- _Problem to solve_: Filter the listing so that only lines with the word "spacing" remain.

- _Data to process_:
____
crystal; symmetry; case; theory; remark; surface energy σ [J m⁻²]; measured
NdWN3(010) slab; Pna21, No. 33; -; r²SCAN; -; 1.52; -
Ba3Tb4O9; P21; (100) surface; r²SCAN; -; 0.89; -
TlIn2I3; P-3m1; (11-21) surface; r2SCAN+rVV10; -; 0.25; -
TiSnO4(110) slab; Pc, No. 7; -; r²SCAN; -; 1.46; -
Zn(OH)2·H2O(010) slab; P1, No. 1; -; GGA-PBEsol; may be polar; 0.94; -
rock salt InAs(110) slab; Fm-3m, No. 225; -; r²SCAN; -; 0.53; InAs (F-43m): surface energy 0.43 J/m² (single crystal, (110) face, indentation)
Ge8Se7S; P-1; (-112) surface; r2SCAN+rVV10; -; 0.33; -
BiIn3Te4(105) slab; I4/mmm, No. 139; -; r2SCAN+rVV10; -; 0.41; -
LiCo2Ga3; P-3m1; (11-20) surface; r²SCAN; -; 1.14; -
Fe5SiB2(103) slab; I4/mcm, No. 140; -; r²SCAN; -; 2.48; -
Be2NiO3(116) slab; P-4m2, No. 115; spin-restricted; r²SCAN; -; 1.66; -
Cr3BeSiB4; Imm2; (114) surface, no spin; GGA-PBEsol; -; 2.57; -
MgCu2Sn(10-10) slab; P63/mmc, No. 194; -; r²SCAN; -; 0.84; -
Na7Ge3Se7(111) slab; P-1, No. 2; -; r2SCAN+rVV10; -; 0.38; -
K2BiIrO6(110) slab; Fm-3m, No. 225; -; r²SCAN; -; 0.39; -
LiInSi; F-43m; (331) surface; r2SCAN+rVV10; perhaps lowered by a distortion; 0.74; -
KBaYWO6(210) slab; P42/mmc, No. 131; -; r2SCAN+rVV10; -; 1.31; -
AlRhO3(11-23) slab; R3c, No. 161; -; r²SCAN; may be polar; 2.04; -
CrRe4N3(0001) slab; P-6m2, No. 187; spin-restricted; r²SCAN; -; 1.10; -
Mg2Cu6Si3; Ibam; (101) surface; r²SCAN; perhaps lowered by a distortion; 0.77; -
Fe6Be3Ga2Si5(001) slab; P4/mmm, No. 123; -; GGA-PBEsol; -; 1.50; -
NaPb2LaSe4; Imma; (001) surface; r²SCAN; -; 0.28; -
SnSeS(10-14) slab; P-3m1, No. 164; -; r2SCAN+rVV10; -; 0.41; -
Ga3OCl5(01-1) slab; P-1, No. 2; -; r2SCAN+rVV10; -; 0.14; -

Simulation summary

compound & space group & system & observed & theory & remark & result \\
\hline
GeSn & R-3m & (0001) facet, hydrogen-terminated film, 7.2 Å thick & - & LDA & doubtful: it includes the strain energy of another functional's geometry & surface energy referenced to the bulk and molecular H2 0.303 J m⁻² \\
tiemannite (HgSe) & - & - & a = 6.084 Å (cubic), density = 8.25 g/cm³ (300 K) & PBE & - & lattice constant a 6.271 Å; crystal density 7.530 g cm⁻³; mean nearest-neighbour (NN) spacing 2.715 Å; shortest interatomic distance d_min 2.715 Å \\
Bi2KRbTl4 & R-3m & Sn_Bi defect, x_Sn = 12.5% & - & PBEsol & doubtful: the k-mesh, or the interpolation on it, may be too coarse & lattice constant a 5.580 Å; unit-cell parameter c 28.72 Å; ⟨d_NN⟩ (dopant site, 8-fold coordination) 3.482 Å; change in average atomic volume -0.061 % \\
In4N3P & Pmm2 & Hg_In defect (next to 4 N), x_Hg = 25% & - & PBEsol & - & theoretical gap between the highest occupied and lowest unoccupied levels 0.000 eV \\
GaAl3PAs3 & Cm & (010) surface, 6.0 Å film & - & SCAN & - & theoretical electronic band gap 0.58 eV \\
MoS2Se2W & P3m1 & neutral S_Mo defect, simulation box of 24 atoms & - & PBE & doubtful: the moment doesn't fit the electron count, so bands are partly filled on this k-mesh & total spin magnetic moment of the cell 0.552 μB; maximum site-projected spin moment 0.121 μB \\
S2SeZr & Pm & two-dimensional (2D) nanosheet, 1L nanosheet & - & LDA & doubtful & E_vac − E_VBM 5.85 eV \\
Si & - & (0 0 1) facet, hydrogen-terminated film, 10.9 Å thick & - & LDA & - & E_vac − E_VBM 5.06 eV \\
First-principles data

With rev-vdW-DF2, we obtain for Li2B3N3I2 (P321) a net magnetic moment of 0.0 μB/atom.
With r²SCAN, we obtain for CaBiO$_{2}$Cl (P2$_{1}$/m, No. 11) a net magnetic moment of 0.0 μB/atom.
With r²SCAN, we obtain for CuNi$_{2}$O$_{4}$ (Cmmm, No. 65) a net magnetic moment of 0.0 μB/atom.
With r²SCAN, we obtain for Nb$_{3}$As$_{2}$Se$_{5}$ (Pm$\bar{3}$m, No. 221) a net magnetic moment of 0.0 μB/atom.
With r2SCAN+rVV10, we obtain for ZnGa4 (P4/mmm) a net magnetic moment of 0.0 μB/atom.
With r2SCAN+rVV10, we obtain for Li2GaBi (Fm-3m) a net magnetic moment of 0.0 μB/atom.
With r2SCAN+rVV10, we obtain for KAgMgTe$_{2}$ (P3m1, No. 156) a net magnetic moment of 0.0 μB/atom.
With r2SCAN+rVV10, we obtain for NaPbBi (P$\bar{6}$m2, No. 187) a net magnetic moment of 0.0 μB/atom.
Calculations on PbCd$_{2}$I$_{3}$Cl$_{3}$ (R3, No. 146) with r2SCAN+rVV10 yield a net magnetic moment of 0.0 μB/atom.
With r²SCAN, we obtain for K2Sn2O3 (I213) a net magnetic moment of 0.0 μB/atom.
Calculations on TaPdPt$_{2}$ (Pmmn, No. 59) with r2SCAN+rVV10 yield a net magnetic moment of 0.0 μB/atom.
Calculations on ZrGa$_{3}$ (I4/mmm, No. 139) with r²SCAN yield a net magnetic moment of 0.0 μB/atom.
With r2SCAN+rVV10, we obtain for Tl$_{3}$SeI (R$\bar{3}$, No. 148) a net magnetic moment of 0.0 μB/atom.
Calculations on CuNbBr$_{3}$Cl$_{3}$ (R3, No. 146) with r²SCAN yield a net magnetic moment of 0.0 μB/atom.
Calculations on LiAgBr$_{2}$ (P4/mmm, No. 123) with r²SCAN yield a net magnetic moment of 0.0 μB/atom.
Calculations on barium zinc pyrovanadate (P2$_{1}$/c, No. 14) with r2SCAN+rVV10 yield a net magnetic moment of 0.0 μB/atom.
Computed values

Crystal	Space group	System	Theory	Remark	Result	measured
Hf$_2$NbRh$_6$Zn$_3$	Immm, #71	-	SOGGA11	-	atomic volume 15.4 Å3/atom	-
Cs$_3$LiBr$_4$	Pm$\bar{3}$m, #221	-	DFT (PBEsol)	doubtful	reciprocal of the direction-averaged inverse hole effective mass 1.357 m₀	-
SrLaAsS	R3m	+3.6% shear strain between [11-20] and [0001]	r2SCAN meta-GGA	without LO-TO splitting	highest-frequency Γ mode without LO–TO splitting 214 cm^-1	-
Sc$_2$HfO$_5$	C2/c, #15	-	HLE16	-	mean clamped-ion dielectric constant 4.378; static refractive index n(0) averaged over directions 2.092	-
α-cristobalite silica	P4$_1$2$_1$2, #92	-	r2SCAN meta-GGA	-	softest optical mode frequency at q = 0 (negative if unstable) 50.87 cm^-1	-
CuZnGe	F$\bar{4}$3m, #216	at the lattice parameters of AuZnGe	DFT (PBEsol)	-	softest optical mode frequency at q = 0 (negative if unstable) 90.17 cm^-1; EPC constant λ 0.783; average distance an electron travels between collisions at 300 K 6.336 nm	-
ScPdCoGa	F$\bar{4}$3m, #216	-	HSE06 hybrid DFT	not the ground state	calculated bandgap energy 0.00 eV	-
aluminum niobate	Pnc2, #30	+2.4% uniaxial deformation along [100]	HSE06 hybrid DFT	-	softest optical mode frequency at q = 0 (negative if unstable) 147.0 cm^-1	-
YbRu$_2$Si$_2$	I4/mmm, #139	-	r2SCAN meta-GGA	-	atomic volume 16.5 Å3/atom	-
Hf2MnAu	P4/mmm	-	HSE12s	without LO-TO splitting	highest-frequency Γ mode without LO–TO splitting 241 cm^-1	-
cubic perovskite barium titanate	-	-	DFT-LDA	-	highest phonon frequency at q = 0 for the cell used in the calculation 771.4 cm^-1	-
TaTiN$_2$	P321, #150	-	DFT (PBEsol)	-	stiffness matrix element C33 622.7 GPa; stiffness matrix element C44 153.5 GPa; Poisson's ratio (Hill) 0.271; polycrystalline longitudinal sound velocity 7.088 km s⁻¹; transverse elastic wave velocity in the polycrystal 3.972 km s⁻¹; Debye temperature from elastic constants 596.5 K	-
Ba$_6$CoNi$_2$Ge$_3$	Cm, #8	-	HSEsol	-	calculated bandgap energy 0.00 eV	-
In2Ga4AlP7	Imm2	+2% uniaxial strain along [100]	DFT (PBEsol)	without LO-TO splitting	highest-frequency Γ mode without LO–TO splitting 435 cm^-1	-
Sc$_6$NiRu$_2$Ir$_3$	C2/m, #12	[010] axis strained by +3%, remaining dimensions unchanged	HSE06 hybrid DFT	-	calculated bandgap energy 0.00 eV	-
IrCu$_2$Al	I4/mmm, #139	-	r2SCAN meta-GGA	-	heat of formation -0.26 eV per atom	-
RbLuTe$_2$	R$\bar{3}$m, #166	-	PET-OMAD-S+D3(BJ) (machine-learned potential)	without LO-TO splitting	highest-frequency Γ mode without LO–TO splitting 140 cm^-1	-
BaSnO3	R-3	-	r2SCAN meta-GGA	without LO-TO splitting	highest-frequency Γ mode without LO–TO splitting 610 cm^-1	BaSnO3 (cubic perovskite, Pm-3m): highest zone-centre phonon 723 cm⁻¹ (single crystal, LO3 mode, flux-grown, far-IR spectroscopy)
Ni$_2$CuAl	Pmmm, #47	-	r2SCAN meta-GGA	-	heat of formation -0.36 eV per atom	Ni2CuAl (alloy, Pm-3m): formation enthalpy -155.6 kJ/mol (high-temperature direct reaction calorimetry)
NbMn	Pm$\bar{3}$m, #221	-	SCAN+rVV10	-	calculated bandgap energy 0.00 eV	-
Na4Ni3Pd3	Cm	-	HISS	doubtful: the cell isn't fully relaxed	magnetic moment 0.31 Bohr magnetons per atom	-
Ba$_4$P$_2$O	Cmce, #64	(001) biaxial strain, ε = +1%	r2SCAN meta-GGA	-	longest center-to-vertex distance in the O coordination polyhedron 2.999 Å; relative change in the (001) interplanar spacing -1.064 %	-
Pb$_5$S$_2$Se$_3$	R3m, #160	-	PET-OMAD-S (machine-learned potential)	-	softest optical mode frequency at q = 0 (negative if unstable) -27.25 cm^-1	-
Mo$_2$PdSi$_3$	Amm2, #38	-	HSE06 hybrid DFT	-	softest optical mode frequency at q = 0 (negative if unstable) 48.73 cm^-1	-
____
- _Reply to the exercise_:
tiemannite (HgSe) & - & - & a = 6.084 Å (cubic), density = 8.25 g/cm³ (300 K) & PBE & - & lattice constant a 6.271 Å; crystal density 7.530 g cm⁻³; mean nearest-neighbour (NN) spacing 2.715 Å; shortest interatomic distance d_min 2.715 Å \\
Ba$_4$P$_2$O	Cmce, #64	(001) biaxial strain, ε = +1%	r2SCAN meta-GGA	-	longest center-to-vertex distance in the O coordination polyhedron 2.999 Å; relative change in the (001) interplanar spacing -1.064 %	-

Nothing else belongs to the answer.